Tuesday, 16 February 2010

Nokia really, seriously, desperately need to work on their sense of timing, the bastards

I was walking through my local shopping centre yesterday afternoon, hunting down a dry-cleaners I knew was there but I knew not where, when I passed the Crazy Johns shop.
What to my wondering eye should appear but a hastily printed flyer stapled to the front of their catalogue, advertising the immediate availability of the Nokia N97 Mini.
Yes, those callous, casually cruel bastards from Espoo have finally condescended to launch the Mini in Australia, months (it only feels like years) after the rest of the world.

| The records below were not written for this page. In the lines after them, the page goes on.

Computed values

At the DFT (r2SCAN) level, monoclinic Bi4SbO4I [C2/m, monoclinic] shows a crystallographic density Dx of 9.028 g/cm³, an average nearest-neighbor distance of 2.473 Å, a unit-cell parameter a of 13.44 Å, a b lattice parameter of 3.981 Å, a unit cell dimension c of 8.198 Å and a lattice parameter β (conventional cell) of 105.6 °.

According to DFT-PBE, tetragonal ordered Hf0.5Zr0.5O2 [P-4m2, tetragonal] (-0.5% equibiaxial strain in (001)) has a unit-cell parameter a of 3.587 Å, a unit cell dimension c of 5.266 Å, a crystallographic density Dx of 8.177 g/cm³, an average nearest-neighbor distance of 2.067 Å, a shortest bond length from O to its first coordination sphere of 2.061 Å and a distance from oxygen to the furthest atom in its first coordination sphere of 2.072 Å.

According to DFT-PBE, orthorhombic HfTi2VS8 [Pmmm, orthorhombic] (+1% equibiaxial strain in (100)) has an atomic volume of 20.5 A^3/atom.

According to DFT-PBE, orthorhombic ordered Zr0.75Ti0.25O2 [C222, orthorhombic] (-2.25% (100) biaxial strain, out-of-plane dimension fixed) (remark: doubtful: it includes the strain energy of another functional's geometry) has an E(ε) − E(0) of 31.11 meV per atom.

According to DFT (LDA), B4 zinc(II) oxide has an elastic stiffness coefficient c33 of 233.0 GPa, an elastic stiffness coefficient c44 of 35.56 GPa, a VRH Poisson's ratio of 0.383, a longitudinal sound velocity vl (polycrystalline) of 6.008 km s⁻¹, a polycrystalline transverse sound velocity of 2.621 km s⁻¹ and a Debye characteristic temperature from elastic data of 390.2 K. Measurements on it find a C33 of 213.8 GPa (wurtzite), a C44 of 42.5 GPa (hexagonal (6mm), single crystal), a Poisson's ratio of 0.345 (isotropic average of measured elastic constants), a longitudinal speed of sound of 6.4 km/s (zincite), a transverse speed of sound of 2.803 km/s (zincite, polycrystal, 298 K, 99% dense, ultrasonic interferometry) and a Debye temperature of 415.8 K (wurtzite, single crystal, 293 K, from elastic constants, ultrasonic pulse).

According to PBE+U, rhombohedral Eu5Co2C6 [R-3m, rhombohedral] has an E_form of 0.57 eV atom⁻¹.

At the rev-vdW-DF2 level, TiMoS2Te2 [P-6m2] shows a unit-cell parameter a of 3.308 Å, a unit cell dimension c of 13.60 Å, a crystallographic density Dx of 5.966 g/cm³, an average nearest-neighbor distance of 2.610 Å, a shortest bond length from Te to its first coordination sphere of 2.776 Å and a distance from tellurium to the furthest atom in its first coordination sphere of 2.776 Å.

At the DFT-PBEsol level, cubic GaPt7 [Fm-3m, cubic] shows an E_form of -0.22 eV atom⁻¹.

At the PBEsol+D3 level, orthorhombic indium(III) antimonide [Pmmn, orthorhombic] (-2.25% [100] uniaxial strain) (remark: doubtful) shows a Fermi-surface average of vF of 10.21 10⁵ m/s.

At the DFT-PBEsol level, cubic tin antimonide [Fm-3m, cubic] (cell parameters taken from SnAs) shows a near-Fermi-level density of states (DOS, window half-width ≈ 0.2 eV) of 0.347 states/eV per atom and a Fermi-surface average of vF of 15.48 10⁵ m/s.

According to DFT-PBEsol, orthorhombic barium hydride has an atomic volume of 17.8 A^3/atom. As measured, it has a volume of 18.54 Å³/atom (diffraction).

At the PET-OMat-S (machine-learned potential) level, rhombohedral Co3NiGeSi3 [R3, rhombohedral] (+1.5% shear deformation between [11-20] and [1-100]) shows an E(ε) − E(0) of 0.772 meV per atom and a shear component of the stress tensor of 1.442 GPa.

At the WC level, γ′-Fe4C (nonmagnetic calculation) (remark: doubtful: it includes the strain energy of another functional's geometry) shows a ΔE relative to the FM-initialized calculation of 268.3 meV per Fe atom.

According to DFT (LDA), defect chalcopyrite zinc gallium selenide (+1% equibiaxial strain in (001)) has a calculated minimum direct energy gap of 1.384 eV. When unstrained ZnGa2Se4 (defect chalcopyrite, I-4) is measured, the band gap is 2.2 eV (298 K, approximate).

According to rev-vdW-DF2, orthorhombic ordered CdS0.25Se0.5Te0.25 [Pmm2, orthorhombic] has an E_form of -0.44 eV atom⁻¹.

According to revPBE+D3, GaAlO3 [R3c] (-3% uniaxial strain along [0001]) has a calculated bandgap energy of 3.71 eV. In the lab, GaAlO3 (alloy, R-3c) shows a band gap of 6.45 eV (film, XPS energy-loss onset).

At the DFT (r2SCAN) level, L12 Ni3Fe [Pm-3m] shows a near-Fermi-level density of states (DOS, window half-width ≈ 0.2 eV) of 0.598 states/eV per atom, a Fermi-surface average of vF of 3.807 10⁵ m/s, a spin polarization ratio near the Fermi energy of -56.52 % and a largest local magnetic moment (spin contribution) of 3.167 μ_B. As measured, it has an ordered moment of 2.97 μB (Cu3Au type (L1_2), for Fe, 298 K, neutron diffraction and magnetization).

According to DFT (LDA), HgZnSTe [R3m] (at 4 GPa) has an atomic volume of 24.1 A^3/atom.

At the DFT-PBEsol level, trigonal ordered Ga0.5Al0.5N [P3m1, trigonal] (+1% (0001) biaxial strain, out-of-plane dimension fixed) shows a calculated bandgap energy of 2.73 eV.

At the DFT-PBEsol level, tetragonal SbNbO4 [P4/mmm, tetragonal] (remark: doubtful) shows a near-Fermi-level density of states (DOS, window half-width ≈ 0.2 eV) of 0.304 states/eV per atom.

At the MS2 level, cubic RbNiF3 [Pm-3m] shows a magnetic moment of 0.00 Bohr magnetons per atom. As measured, RbNiF3 (6H, P63/mmc) has a saturation moment per atom of 0.152 μB.

According to DFT-PBE, tetragonal HfWO5 [I4mm, tetragonal] (at 5 GPa) has a change in cell volume of -3.795 %.

At the MACE-MPA-0 (machine-learned potential) level, monoclinic ordered Hf0.5Zr0.5GeO4 [P2, monoclinic] (remark: without LO-TO splitting) shows a highest Γ-point phonon frequency of 731 cm-1.

At the DFT (LDA) level, ZnGeN2 [P-6m2] shows a near-Fermi-level density of states (DOS, window half-width ≈ 0.2 eV) of 0.332 states/eV per atom and a Fermi-surface average of vF of 3.649 10⁵ m/s.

2H-AlN, (O_{N}–Ge_{Al}) defect complex / hybrid DFT (HSE06) / metastable (2+/+) charge transition level above the VBM 3.14 eV / metastable (2+/+) charge transition level below the CBM 2.46 eV / metastable (+/0) charge transition level above the VBM 2.99 eV / metastable (+/0) charge transition level below the CBM 2.61 eV / metastable (0/-) charge transition level above the VBM 5.50 eV / metastable (0/-) charge transition level below the CBM 0.10 eV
Simulation summary

LAK gives spinel Mg2VO4 (spins ferromagnetic) a highest spin moment of any atom of 1.022 μ_B.
MS2 predicts that a two-dimensional (2D) nanosheet of cobalt(II) bromide (CoBr2) (+3% biaxial strain in its plane) has a highest spin moment of any atom of 2.518 μ_B, a strain energy per atom of 11.11 meV/atom and an average in-plane stress σ2D (+ tensile, − compressive) of 1.471 N/m.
Simulation summary

| Compound | System | Theory | Remark | O 1s core-level shift (CLS) from the mean O binding energy in the pristine film [eV] |
|---|---|---|---|---|
| low-density amorphous structure of InGaZnO4 at 4.75 grams per cubic centimetre | O atom (of a hydroxyl; neighbours Ga at 1.94 Å (which has 4 O), Zn at 2.07 Å (4 O), Zn at 2.44 Å (5 O); H at 0.990 Å; 0.99 Å from the defect) at interstitial H (charge -1; as a hydroxyl; nearest metals Ga at 2.4 Å, Ga at 2.5 Å, Zn at 2.5 Å, Zn at 3.2 Å and In at 3.4 Å) | HSE06 ΔSCF on r2SCAN geometries | a learned potential made the glass; metals trap two of the electrons, and in HSE06 such forms are almost never as stable as charge +1; includes a lasting rearrangement of the glass; without the cell's charged background, about 0.2 eV higher per unit of positive charge | 1.54 |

Calculated properties

Formula  Symmetry  Method  Volume per atom [Å³ per atom]
orthorhombic Co2SrO3  Cmmm  GGA-PBEsol  12.6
Computed values

r2SCAN meta-GGA gives CdMg2S2Se (R3m) a bulk modulus B of 57 GPa.
r2SCAN meta-GGA gives antimony(III) sulfide (Sb₂S₃) (Fddd) a calculated E_gap of 0.34 eV. In experiments on Sb2S3 (stibnite, Pnma), the band gap is 1.72 eV.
Computed values

mBEEF gives tetragonal Sr₂Pd₃MgBi₄ in P4̄m2 a calculated band gap Eg of 0.00 eV.
SCAN gives cubic Cs₂RbRhO₆ in Fm3̄m (+2% isotropic strain within the (001) plane) a calculated band gap Eg of 0.00 eV.
r2SCANh predicts that orthorhombic SrCa₂MoN₄ in Pmn2₁ has a calculated band gap Eg of 3.65 eV.
SevenNet-l3i5 (machine-learned potential) gives tetragonal ScAu₆Zn in P4/mmm an atomic volume of 18.0 Å3/atom.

DFT results

## initially bare Si(100), with buckled dimers (p(2×2)), after adding 13.5 F per nm², one impact of a neutral 25 eV Ar atom, incident along the normal, aimed at a point 0.1 Å from the middle of the widest gap between the top atoms, on a line that passes 1.44 Å from F 0.5 Å below the top and 0.89 Å from Si 3.5 Å below the top, slab at 0 K
DFT (r2SCAN) results
remark: not checked against measurements; a longer run might end differently; one trajectory, not a mean
net energy change of the relaxed slab plus any departed species at rest, relative to the pristine slab and the free projectile: 2.16 eV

DFT results

When the bcc Mo(001) / 28.5 O atoms per nm² / bcc Mo(001) junction (listed from the bottom up, close-packed rows parallel) is calculated with r²SCAN + Landauer transport (remark: this method missed its lab check on sharp joins of pure metals; an idealized interface; a lower structure may exist), the ASR (area-specific resistance) is 10.6 fΩ m², the 1 − T̄ (T̄ = mean electron transmission probability) is 92.9 % and the Landauer–Büttiker conductance per unit area is 0.08773 ×10¹⁵ S/m².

The Mini is the N97 with most of the bugs fixed. Slightly smaller, it lacks the camera shutter cover (which sounds like a step backwards, except the original N97 design scratched its own lens) and the largely superfluous (it's a touch-screen!) directional D-pad next to the keyboard. It's comparable in size to my N95 - slightly slimmer, slightly taller, massively bigger screen, proper QWERTY keypad, hardware two generations further on, software at least two generations further on.

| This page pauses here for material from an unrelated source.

First-principles data

Cl2I3K [P21/m] was studied in r2SCAN, where its magnetic moment per atom equals 0.00 Bohr magnetons per atom. AcAl2Si2 [P-3m1] was studied in phonons alone in PBEsol, at 300 K, where its electron MFP at 300 K equals 10.2 nm. NaPb2SbTe4 [C2/m] was studied in r²SCAN, of the electrons alone, where its refractive index anisotropy (Δn) equals 1.084 and its refractive index n equals 4.690. pseudobrookite O5Sc2Ti was studied in r2SCAN, where its high-frequency relative permittivity equals 4.44, its minimum optical phonon frequency at q = 0 equals 102 cm⁻¹, its ω_max(Γ) with LO–TO splitting equals 860 cm⁻¹ and its mean wavenumber of the polar vibrational modes equals 231 cm⁻¹. BCoV [Pnma] was studied in r2SCAN (remark: the magnetic order is undecided), where its magnetic moment per atom equals 0.15 Bohr magnetons per atom. C2O5Ti [Imm2] was studied in r²SCAN+rVV10 (remark: without LO-TO splitting), where its ω_max(Γ) equals 1663 cm⁻¹. CaPd4Y3 [Im-3m] was studied in r2SCAN, where its cell volume per atom equals 21.4 Å3/atom. Within r2SCAN, Cs2NaBiCl6 [Fm-3m] is found to have a high-frequency relative permittivity of 2.97. Within r²SCAN+rVV10, Hf4TiN5 [R-3m] is found to have a density ρ of 12.42 g/cm^3, a decomposition energy (negative if stable) of 44 meV/atom, an E_coh of 7.53 eV/atom and a total DOS at the Fermi energy of 0.33 per eV per atom. Within r²SCAN+rVV10, Bi3O2S3 [I4/mmm] is found to have an electron effective mass for density of states calculations of 1.14 m0, an effective electron mass m_n* in the direction of lowest mass of 0.16 m0, an energy of the next band above the CBM at the same k-point, relative to the CBM of 0.14 eV, a hole DOS mass of 2.19 m0, a minimum eigenvalue of the hole effective-mass tensor of 0.72 m0 and an energy separation between the highest and second-highest valence bands at the VBM k-point of 0.21 eV. Within r2SCAN, Al2BeS4 [I-4] is found to have a cell volume per atom of 19.1 Å3/atom. Within r²SCAN with independent particles and HSE06's gap, at 589 nm, F8Hg3MoO2Ti [P1] is found to have a refractive-index anisotropy Δn at 589 nm (when below the direct energy gap) of 0.672 and an index of refraction at λ = 589 nm (if hν is below the direct bandgap) of 2.08. Within r²SCAN+rVV10, ClITl2 [R-3m] is found to have a cell volume per atom of 36.5 Å3/atom. Within r²SCAN+rVV10, Br4GeSn [Pnna] is found to have a cell volume per atom of 33.6 Å3/atom. rucklidgeite (Bi2PbTe4) was studied in r²SCAN+rVV10, where its ε(0) equals 88.8. Within HSE06, In2O3 [P-3m1] is found to have a cell volume per atom of 12.4 Å3/atom. In experiments on In2O3 (R-3c), the volume is 12.61 Å³/atom (diffraction). alpha-Ga2O3 was studied in r2SCAN, where its electron band mass equals 0.26 m0. When Ga2O3 (alpha (corundum, rhombohedral), R-3c) is measured, the electron mass is 0.297 m_e (film, in the basal plane, infrared ellipsometry). Within DD-r²SCANH with spin-orbit coupling, GeHPO3·H2O [P1] is found to have a calculated energy gap of 7.23 eV. Within r2SCAN, LaPO4 [P6422] is found to have a density ρ of 3.97 g/cm^3, a decomposition energy (negative if stable) of 36 meV/atom and an E_coh of 6.38 eV/atom. In experiments on LaPO4 (monazite, P21/c), the density is 5.08 g/cm³ (calculated from cell). Within r2SCAN, MoTc2Ti [Fm-3m] is found to have a photon-energy span of the hyperbolic band of 0.00 eV, a C* of 3, a color coordinate L* of 82, a CIE a* of 3, a CIE 1976 colour parameter b* of -1 and a minimum plasma frequency over polarization directions of 4.18 eV. AgAl3Ca2 [R-3m] was studied in r2SCAN, where its formation energy equals -0.35 eV/atom. CNNbO3 [P1] was studied in r²SCAN+rVV10, where its density ρ equals 3.15 g/cm^3 and its E_coh equals 5.81 eV/atom. Within r2SCAN, CoPS [P2/m] is found to have a formation energy of -0.48 eV/atom. Within HSE06, GeO4Ti [P2/c] is found to have a calculated lowest direct bandgap of 4.25 eV. F6PbRb2 [P-3m1] was studied in r²SCAN+rVV10, where its density ρ equals 5.39 g/cm^3, its decomposition energy (negative if stable) equals -58 meV/atom and its E_coh equals 3.80 eV/atom. Cd2SiTe4 [I-4] was studied in at 0 K, r²SCAN+rVV10, where its largest linear electro-optic coefficient at constant strain equals 6.09 pm/V, its clamped n³r along the optimal direction equals 151.8 pm/V and its maximum ratio of clamped n³r to the dielectric constant in the field direction equals 13.41 pm/V. BaBiHg2 [Fm-3m] was studied in r²SCAN+rVV10, where its formation energy equals -0.58 eV/atom. Al3ClO12Si3Tl4 [P-43n] was studied in r2SCAN, where its magnetic moment per atom equals 0.00 Bohr magnetons per atom. Li2NiN [P6/mmm] was studied in PBEsol, where its magnetic moment per atom equals 0.00 Bohr magnetons per atom. Within derived from HSE06 and from r²SCAN's bands with HSE06's correction to the gap (with spin-orbit coupling), BeGeHgSe4 [I-4] is found to have a calculated band gap including spin-orbit coupling of 1.63 eV. Within PET-OMat, anharmonic (SCPH), on a structure that the potential relaxed and DFT didn't, Cl4LiPr [P-6] (temperature: 300) is found to have a lowest static phonon frequency in the supercell at 300 K (SCPH, machine-learned potential) of -64 cm⁻¹, a lowest static phonon frequency among unit-cell-doubling modes at 300 K from SCPH using a machine-learning interatomic potential of -64 cm⁻¹, a static-limit frequency of the softest q = 0 optical phonon (if polar) at 300 K from SCPH with a machine-learned force field of -49 cm⁻¹, a lattice anharmonicity σ for thermal plus zero-point displacements at 300 K by SCPH with a machine-learning force field of 0.54 and a degree of anharmonicity σ at 300 K from SCPH with a machine-learning interatomic potential, neglecting zero-point vibrations of 0.51. Within GW (G0W0@r²SCAN), Ga4S3Se [R3m] (start: r²SCAN) is found to have a calculated energy gap of 2.72 eV.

And now it's available in Australia.
It was, in fact, so new that the latest catalogue needed an update stapled to the front. It was, in fact, so new that the bloke I spoke to left work on Friday not knowing that it would be there when he arrived on Monday. It was so new that, as I type, it doesn't even appear on their website. It was so new that when I asked them if they had a demo model, he pulled out a box and turned on a proper one, because they didn't have one of those fake models they stick to the wall with elastic for customers to hold and say "Yes, that's a phone, with buttons." Which was nice.

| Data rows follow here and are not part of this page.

Crystal & Symmetry & System & Method & Remark & Result & lab value \\
\hline
Ti4C3 & C2/m & - & r2SCAN, from the Fermi surface & - & average plasma frequency 3.18 eV & - \\
α-Fe$_{6}$Ga$_{5}$ & - & (11-1) surface plane & DFT (r2SCAN) & - & E$_{surf}$ 1.71 J m⁻² & - \\
monoclinic CoTi$_{2}$O$_{2}$(PO$_{4}$)$_{2}$ & #14 & - & r2SCAN+U & without scattering by spins & κ$_{L}$ along a at 300 K (BTE, r2SCAN+U) 5.11 W/mK; b-axis lattice thermal conductivity κ$_{l}$ at T = 300 K from Boltzmann transport theory at the r²SCAN+U level 4.18 W/mK; lattice thermal conductivity along the c axis at 300 K (BTE, r2SCAN+U) 4.55 W/mK; lattice thermal conductivity along the most conductive direction at 300 K (BTE, r2SCAN+U) 5.53 W/mK; average κ$_{L}$ at 300 K without isotope scattering (r2SCAN+U, phonon BTE) 4.75 W/mK & - \\
orthorhombic inverse perovskite Sr$_{3}$SiO & - & (121) surface plane & DFT (r2SCAN) & - & E$_{surf}$ 0.70 J m⁻² & - \\
Ti5CoSb2 & I4/mcm & - & DFT (r2SCAN) & - & theoretical density 6.50 g cm⁻³; energy relative to competing phases 40 meV per atom; cohesive energy 4.63 eV atom⁻¹; density of states at the Fermi energy 0.94 per eV per atom & - \\
monoclinic Ag$_{2}$CdSnSe$_{3}$S & #7 & - & r2SCAN+rVV10 & - & atomic volume 26.7 A^3/atom & - \\
10H-carborundum & #156 & - & hybrid DFT (HSE06) & - & atomic volume 10.3 A^3/atom & volume 10.34 Å³/atom (diffraction) \\
hexagonal tantalum digermanide & #180 & - & DFT (r2SCAN) & - & spin polarization of the current (negative for minority spin) 0.00 %; smallest principal value of the plasma frequency tensor 3.82 eV; plasma frequency maximized over polarization directions 3.88 eV; resistivity scaling figure of merit ρ$_{0}$ × λ 17.4 10⁻¹⁶ Ω m²; resistivity × electron MFP, best axis 16.4 10⁻¹⁶ Ω m²; product of bulk resistivity and mean free path along the least favourable axis 19.8 10⁻¹⁶ Ω m² & - \\
Ag2CdSiTeS3 & Cm & - & B3LYP & - & heat of formation -0.50 eV atom⁻¹ & - \\
tetragonal Ti$_{5}$Re$_{4}$Cu & #123 & - & Meep, on r2SCAN & - & extinction ratio of the wire grid at 365 nm 49.0 dB; wire grid polarizer transmission (365 nm) 60 % & - \\
orthorhombic barium metaantimonate & #63 & - & hybrid DFT (HSE06) & - & calculated E$_{g}$ 3.40 eV & - \\
orthorhombic MgRhP & #62 & - & r2SCAN+rVV10 & - & magnetization M 0.00 μB/atom & - \\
Simulation summary

Compound  Symmetry  Case  Theory  Result
InY₃Te₂  C2/m, no. 12  temperature: 300  Boltzmann equation in r2SCAN+rVV10  mean width of the phonons, as a share of their frequency, at 300 K by the Boltzmann equation in r2SCAN 0.65 %
W₅Ge₃  I4/mcm, no. 140  -  r2SCAN, from the Fermi surface  mean plasma frequency 3.28 eV
Nb₃Ba₅O₁₃  P6₃/m, no. 176  -  r2SCAN  shear modulus 23 GPa; Young's modulus 61 GPa
Ni₃TlO₆  C2/m, no. 12  -  r2SCAN with the gap of HSE06, with independent particles  film's extinction coefficient k at 365 nm 1.13; film's refractive index n at 365 nm 3.15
Calculated properties

We ran WC on LaYAl2O6 (I-42m) (remark: doubtful: it includes the strain energy of another functional's geometry) and found that its ΔH_f is -3.37 eV atom⁻¹.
formula, symmetry, case, functional, remark, result
ordered Al0.5In0.5GaS2Se, "P1, no. 1", uniaxially strained by +2.4% along [010], HSE06, -, lowest optical phonon frequency at Γ (imaginary shown as negative) 46.34 cm⁻¹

You see, this is why I'm mad:
I'm paying $49/month to Vodafone. Thanks to Vodafone recently rejigging their bill (long overdue, I may add, and just did), I have been able to determine that the reason I need to pay $49, for $350 worth of "value", instead of $29, for $150 worth of "value", is data charges. I am being charged more for mobile data, which I use sparingly, than I am for SMS messages and calls.
Which means, I calculated, having been prompted to do so by my nearest and dearest getting an E71 on a $29 plan (for which I may yet forgive her), that I can replace $49/month with $29/month plus a $5/month data bundle.
Which makes $34, which is $15/month less than the two-year contract I have nearly reached the end of.
This makes me slightly sore but hey, two years ago I got an N95 for nothing, so I can't complain too much (N.B.: Some people say that it is actually, long-term, a better idea to buy a phone outright and go on the best month-to-month plan/prepaid for you. Quite apart from the fact that I couldn't have afforded an N95 when I got it - not in this case, it wasn't. I got the better of this deal).
However.
I could, at the same price, get an N97 Mini which is, let's be honest, worth at least twice as much as an N95 would be if were new, now.
Or, I could buy any phone I liked (a friend has an Android Motorola Milestone - touch-screen, sliding QWERTY, 5MP camera - which he will sell me for $600 when he gets a different model that works on Telstra's NextG HSDPA network), and pay less, per month.
You see, this is why I hate Nokia. Not because they've made such a very desirable piece of kit available cheaper than I had any right to expect, but because they've made my life difficult.
Plus, there's this:
$49/month, for 24 months, is $1176, which is not much more than the phone's worth.
$34/month, for 24 months, is $816. The difference, you will see immediately, is $360. Which is not what the Milestone would cost me, or indeed anything else capable of replacing an N95. Unless I get really lucky on eBay.
Yet, please note, I'm not sure I want another Symbian device. I may want to play with Android for a while. I may want to explore a different ecosystem that is not driven by a company I personally don't trust to build services or developer communities, no matter how competent and even brilliant they may be at designing the devices.
And that, ladies and gentlemen, is why I have taken a deep and abiding dislike of Nokia, for this week.